Investors appeared to look on the brighter side of the federal government's closely watched barometer of the labor market even though it fell far below estimates for the second consecutive month.

The federal government said Friday that the U.S. economy added a disappointing 113,000 net jobs last month. But that was still more than the 74,000 jobs gained in December.

“It wasn’t good,” Jerry Braakman, chief investment officer of First American Trust in Santa Ana, said of the report. “It was OK, but what it really showed is that it wasn’t free falling, that this wasn’t going to accelerate into a downward spiral, which is what people are really concerned about. There’s still a lot of fear that we’re going to see another 2008.”

Investors also took comfort in the labor report's more hopeful signs: growth in manufacturing jobs and an uptick in people looking for work.

QUIZ: Do you remember the biggest business news stories of 2013?

The rally on Wall Street lifted major U.S. indexes into positive territory for the last five days. It was an optimistic end to a week that began with the worst day for the stock market so far this year.

The Dow Jones industrial average added 165.55 points, or 1.1%, to close at 15,794.08 on Friday.

The broader Standard & Poor's 500 index rose 23.59 points, or 1.3%, to 1,797.02. The technology-focused Nasdaq composite climbed 68.74 points, or 1.7%, to 4,125.86.

The Labor Department report, though lackluster, helped ease worries over a slowdown in the U.S. economic recovery.

Weak reports on manufacturing and auto sales released Monday sent investors fleeing stocks, adding to jitters over growth prospects in developing countries as the Federal Reserve scales back its massive stimulus.

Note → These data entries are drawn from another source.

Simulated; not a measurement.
{"formula": "Mn2VO3(PO4)", "space_group": "Cm", "property": "surface energy and band edges", "of": {"face": "(1 1 1)", "terminations": ["O, with MnO at 1.22 Å beneath it as cut", "O, with MnO at 1.38 Å beneath it as cut"]}, "method": {"name": "r²SCAN+U (U = 1.7 eV on Mn and 1 eV on V) on a slab", "program": "dft"}, "notes": ["The cut isn't flat, but goes round some atoms.", "The cut breaks 14.4 Mn–O (2.07 to 2.25 Å) bonds per nm², for the two new faces together.", "The slab's two sides differ, so its energy and stress are their means, and any pair of numbers is in the order of the terminations.", "With a U, the d or f electrons at a face may have several states, and no other was sought.", "The slab is bare and stoichiometric. A learned potential (PET-OMat) chose its cut.", "The remaining notes are on the crystal's structure and ground state.", "In our tests on oxides of divalent Mn or Ni, the gap in r²SCAN with a U was mostly too narrow, by up to 1.8 eV.", "r²SCAN+U can choose the wrong magnetic order, or give one to a crystal that really has none."], "caution": "Some of these results are doubtful; see the notes after them.", "structure": {"cell": {"a": 6.581, "b": 8.641, "c": 4.781, "beta": 102.82}, "sites": [["Mn", "4b", 0, 0.1919, 0], ["V", "2a", 0.2712, 0, 0.5934], ["P", "2a", 0.7306, 0, 0.4071], ["O", "2a", 0.1245, 0, 0.2522], ["O", "2a", 0.5298, 0, 0.5276], ["O", "2a", 0.9106, 0, 0.6767], ["O", "4b", 0.2325, 0.3537, 0.2259], ["O", "4b", 0.2649, 0.1647, 0.7868]], "relaxed_in": "r²SCAN+U (U = 1.7 eV on Mn and 1 eV on V)", "starting_structure": "a calculated one from the Materials Project", "slab": {"atoms": 66, "thickness_A": 19.1, "surface_cell": {"a": 5.43, "b": 7.7, "gamma": 84.0}}}, "values": {"mean_surface_energy_J_per_m2": null, "ionisation_energy_eV": null, "electron_affinity_eV": null}, "ground_state": {"method": "r²SCAN+U", "program": "dft", "energy_above_hull_meV_per_atom": 0, "magnetic_order": "ferromagnetic"}, "notes_on_the_results": {"notes": ["As cut, the slab has an electric field inside, from a polar cut or from charge that passes between its sides, and it wasn't relaxed. Another termination of this face needn't have one. Such a field tilts a slab's levels, and makes its energy depend on its thickness. So its figures are unreliable, and none is given as a value."], "on_the_method": {"known_error": "None applies, since it gives no value."}}, "run_times": {"this_property": ["The learned potential PET-OMat, first guess at the structure, which DFT may not use (11 atoms): 10 s on 4 vCPUs (AMD EPYC).", "The learned potential PET-OMat, screening and relaxations of candidate slabs, 5 runs (at most 96 atoms): from 81 s (1 face) to 7.6 min (13 faces) on 16 vCPUs, summing to 16 min.", "r²SCAN+U single point, 15 runs (spin-polarised): from 20 s (22 atoms, 72 k-points) to 9.6 min (110 atoms, 63 k-points, cell with vacuum) on 16 vCPUs (AMD EPYC), summing to 39 min.", "r²SCAN+U single point, 5 runs (spin-polarised): from 23 s (11 atoms, 96 k-points) to 40 s (33 atoms, 6 k-points, cell with vacuum) on 4 vCPUs (AMD EPYC), summing to 2.3 min.", "r²SCAN+U relaxation in a fixed cell, 4 runs (spin-polarised, cell with vacuum): from 29 s (33 atoms, 12 k-points, 5 steps) to 2.8 min (110 atoms, 6 k-points, 8 steps) on 16 vCPUs (AMD EPYC), summing to 6.3 min.", "r²SCAN+U single point with band energies, 2 runs (20 k-points, spin-polarised, cell with vacuum): 2.1 min (55 atoms, bands at 29 k-points) and 7.2 min (110 atoms, bands at 16 k-points) on 16 vCPUs (AMD EPYC).", "r²SCAN+U single point with band energies (11 atoms, 75 k-points, bands at 1 k-point, spin-polarised): 14 s on 4 vCPUs (AMD EPYC).", "HSE06 single point with band energies (11 atoms, 75 k-points, bands at 4 k-points, spin-polarised): 37 s on 16 vCPUs (AMD EPYC).", "HSE06 single point, 2 runs (6 k-points, spin-polarised, cell with vacuum): 84 s (33 atoms) and 5.7 min (66 atoms) on 16 vCPUs (AMD EPYC).", "Together these used 21 vCPU-hours.", "These runs were for 5 cuts of its faces together."]}}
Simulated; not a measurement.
{"formula": "CaAu4Al8Si", "space_group": "P4mm", "property": "electric field gradients and quadrupole couplings", "method": {"name": "r²SCAN", "program": "dft", "known_error": "In our tests on 74 crystals, 83 quadrupole couplings of various elements lay typically 10% from the measured ones, and within 25% four times in five, though small ones can be far off."}, "notes": ["The gradients are for atoms at rest. Vzz is the tensor's principal value of largest size. A coupling is the size of eQVzz/h, for the isotope's tabulated quadrupole moment Q (Stone, IAEA, INDC(NDS)-0833, 2021). A site's number counts its element's sites in the structure's order. The gradients are calculated with harder PAW data than usual, which can change the gradients at elements other than Au by about a tenth.", "Spin–orbit coupling is left out, which can move the gradients at and beside Au. In our tests it moved some heavy elements' by next to nothing, and Bi's in Bi₂Se₃ by over half."], "caution": "Some of these results are doubtful; see the notes after them.", "values": {"sites": {"Ca": {"Vzz_1e21_V_per_m2": 2.11, "asymmetry": 0.0, "isotope": "43Ca", "quadrupole_coupling_size_MHz": 2.08, "highest_NQR_line_MHz": 0.446}, "Al1": {"Vzz_1e21_V_per_m2": 1.98, "asymmetry": 0.39, "isotope": "27Al", "quadrupole_coupling_size_MHz": 7.0, "highest_NQR_line_MHz": 2.04}, "Al2": {"Vzz_1e21_V_per_m2": 0.25, "asymmetry": 0.95, "isotope": "27Al", "quadrupole_coupling_size_MHz": 0.871, "highest_NQR_line_MHz": 0.232}, "Al3": {"Vzz_1e21_V_per_m2": -0.28, "asymmetry": 0.71, "isotope": "27Al", "quadrupole_coupling_size_MHz": 0.983, "highest_NQR_line_MHz": 0.273}, "Al4": {"Vzz_1e21_V_per_m2": 0.89, "asymmetry": 0.32, "isotope": "27Al", "quadrupole_coupling_size_MHz": 3.16, "highest_NQR_line_MHz": 0.929}, "Si": {"Vzz_1e21_V_per_m2": -1.42, "asymmetry": 0.0}}}, "structure": {"cell": {"a": 4.229, "c": 14.501}, "sites": [["Ca", "1a", 0, 0, 0], ["Au", "1a", 0, 0, 0.2881], ["Au", "1a", 0, 0, 0.7046], ["Au", "1b", 0.5, 0.5, 0.4966], ["Au", "1b", 0.5, 0.5, 0.9128], ["Al", "2c", 0.5, 0, 0.1878], ["Al", "2c", 0.5, 0, 0.3927], ["Al", "2c", 0.5, 0, 0.6021], ["Al", "2c", 0.5, 0, 0.809], ["Si", "1b", 0.5, 0.5, 0.0821]], "relaxed_in": "r²SCAN", "starting_structure": "a calculated one, made by putting other elements into a structure from the Materials Project or the Crystallography Open Database and relaxing it with the learned potential PET-OMat"}, "ground_state": {"method": "r²SCAN", "program": "dft", "energy_above_hull_meV_per_atom": 13, "magnetic_order": "none"}, "notes_on_the_results": {"notes": ["At Au2, a coarser mesh of k-points changes the gradient by 8%.", "At Au3, a coarser mesh of k-points changes the gradient by 11%.", "By Löwdin's projections, Au1's d orbitals hold 9.48 electrons, and dxy + dx²−y² − (dxz + dyz)/2 − dz² is −0.01, with z along the axis of Vzz; Au2's d orbitals hold 9.49 electrons, and dxy + dx²−y² − (dxz + dyz)/2 − dz² is −0.01, with z along the axis of Vzz; Au4's d orbitals hold 9.56 electrons, and dxy + dx²−y² − (dxz + dyz)/2 − dz² is +0.04, with z along the axis of Vzz. These counts move charge from anions to cations, so they compare only between sites with like neighbours, and to about 0.03 electron. A positive imbalance makes Vzz more positive, but uneven p orbitals, which aren't counted, often outweigh it.", "At Ca, Al1, Al2, Al3, Al4 and Si, a coarser mesh of k-points may change the gradient by up to a quarter, or by 0.04 × 10²¹ V/m² where it is small.", "Where the asymmetry is near 1, Vzz's sign and axis say little.", "The remaining notes are on the crystal's structure and ground state.", "The crystal lies 13 meV per atom above another structure of this formula, one built by analogy with a form of SmAu₄Al₈Si, in space group I4/mmm."]}, "run_times": {"this_property": ["r²SCAN single point with electric field gradients (14 atoms, 726 k-points, 800 eV cutoff): 44 s on 16 vCPUs (AMD EPYC).", "r²SCAN single point with electric field gradients (14 atoms, 392 k-points, 800 eV cutoff): 1.8 min on 4 vCPUs (AMD EPYC).", "r²SCAN single point (14 atoms, 392 k-points): 52 s on 4 vCPUs (AMD EPYC).", "Together these used 22 vCPU-minutes."]}}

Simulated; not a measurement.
{"formula": "SrCaAgZn", "space_group": "F-43m", "property": "orbital make-up of the electronic states", "method": {"name": "r²SCAN, with Löwdin's projections of the states", "program": "our DFT code", "known_error": "In our tests on 61 crystals, our DFT code and VASP agreed within 0.05 eV on a centre and 1 point on a share nine times in ten, but another choice of orbitals often changes a share by 10 to 60% of itself, and typically moves a centre by 0.1 eV, or by 0.3 for an early metal's d and 0.7 for a metal's p."}, "notes": ["Our DFT code projects the states on free atoms' orbitals, made orthogonal by Löwdin's method, and our own script averages over energy, so counts and shares are approximate.", "A shell's centre is the mean energy of the middle 80% of its filled states, over all its element's atoms, and its marks are the means around their 10% and 90% points. Its count includes its share of the bonds, so a formally empty shell has one too.", "In our tests against measurement (in arXiv:1505.05245 and arXiv:2007.11150), r²SCAN put the d states of Zn and Cd 1.6 to 3.2 eV too high.", "Energies are from the Fermi level, and states are counted down to −12 eV, or −17 for Zn 3d. A shell may have gaps between its marks, so its centre is a mean and needn't be a level. Weight in a distant band can pull a mark far out, and the centre too.", "Densities of states are of both spins, and are converged to about 5%, except beside narrow peaks and in dips. Those at the Fermi level are averaged over about 0.1 eV, so beside a steep edge they take in its tail.", "The empty d shells of Sr and Ca are projected on for the shares, and not for the counts.", "The d shells of Sr and Ca are wide enough to take in part of the neighbours' states, so their weight at the Fermi level can be too high."], "caution": "Some of these results are doubtful; see the notes after them.", "values": {"filled_shells": {"Ag 4d": {"electrons_per_atom": 9.9, "centre_eV": -4.8, "lower_mark_eV": -5.0, "upper_mark_eV": -4.6}, "Zn 3d": {"electrons_per_atom": 10.0, "centre_eV": -7.24, "lower_mark_eV": -7.3, "upper_mark_eV": -7.2}}, "states_at_the_fermi_level_per_eV_per_atom": 0.8, "mean_states_per_eV_per_atom_in_ranges_from_the_fermi_level": {"−1.5 to 0 eV": 0.47, "−0.3 to 0 eV": 0.87, "0 to 0.3 eV": 0.67, "0 to 1.5 eV": 0.55}, "shares_at_the_fermi_level_percent": {"Sr 4d": 32, "Ca 3d": 23, "Ag 4d": 1, "the rest": 43}, "states_at_the_fermi_level_per_eV_per_atom_of_its_element": {"Sr 4d": 1.04, "Ca 3d": 0.73, "Ag 4d": 0.044, "Zn 3d": 0.006}}, "structure": {"cell": {"a": 7.575}, "sites": [["Sr", "4a", 0, 0, 0], ["Ca", "4b", 0.5, 0.5, 0.5], ["Ag", "4c", 0.25, 0.25, 0.25], ["Zn", "4d", 0.75, 0.75, 0.75]], "relaxed_in": "r²SCAN", "starting_structure": "a calculated one from the Alexandria database"}, "ground_state": {"method": "r²SCAN", "program": "our DFT code", "energy_above_hull_meV_per_atom": 79, "magnetic_order": "none"}, "notes_on_the_results": {"notes": ["Within 1.5 eV of the Fermi level the density of states, per eV and atom and averaged over about 0.1 eV, is highest (0.87) at −0.15 eV. It stays above half of that from −0.58 to +1.03 eV. Within 1.5 eV of the Fermi level it is lowest (0.19) at the lower end of that range.", "The rest of the states lies in shells that aren't named, such as most elements' outer s, or in no orbital, as between the atoms. At the Fermi level it is so large that the named shells are a poor description. Most metals' empty p shells aren't projected on, so their neighbours' counts and shares take in part of that weight."]}, "run_times": {"this_property": ["Our DFT code, r²SCAN single point with density of states, 2 runs (4 atoms, 8×8×8 k-mesh, 15×15×15 k-mesh for the density of states): 22 s each on 4 vCPUs (Intel Xeon).", "Of these, the runs added for the analysis of the shells (methods run: r²SCAN) used 88 vCPU-seconds.", "Of these, the runs added for the analysis of the Fermi level (methods run: r²SCAN) used 88 vCPU-seconds.", "A calculation may also rest on runs that weren't added for it."]}}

The Dow suffered its worst day of 2014, plummeting 326 points, or 2%, at the start of the week.

Still, the Dow is down about 5% for the year as of the market's close Friday. It's unclear whether stocks are in the midst of a correction -- typically defined as a decline of about 10% or more -- or the market has begun rebounding.

After the Dow's surprising 27% run-up in 2013, many on Wall Street have been expecting a steep pull-back.

“It’s either a reprieve, or it is the beginning of the market gaining momentum," Quincy Krosby, market strategist at Prudential Financial, said Friday.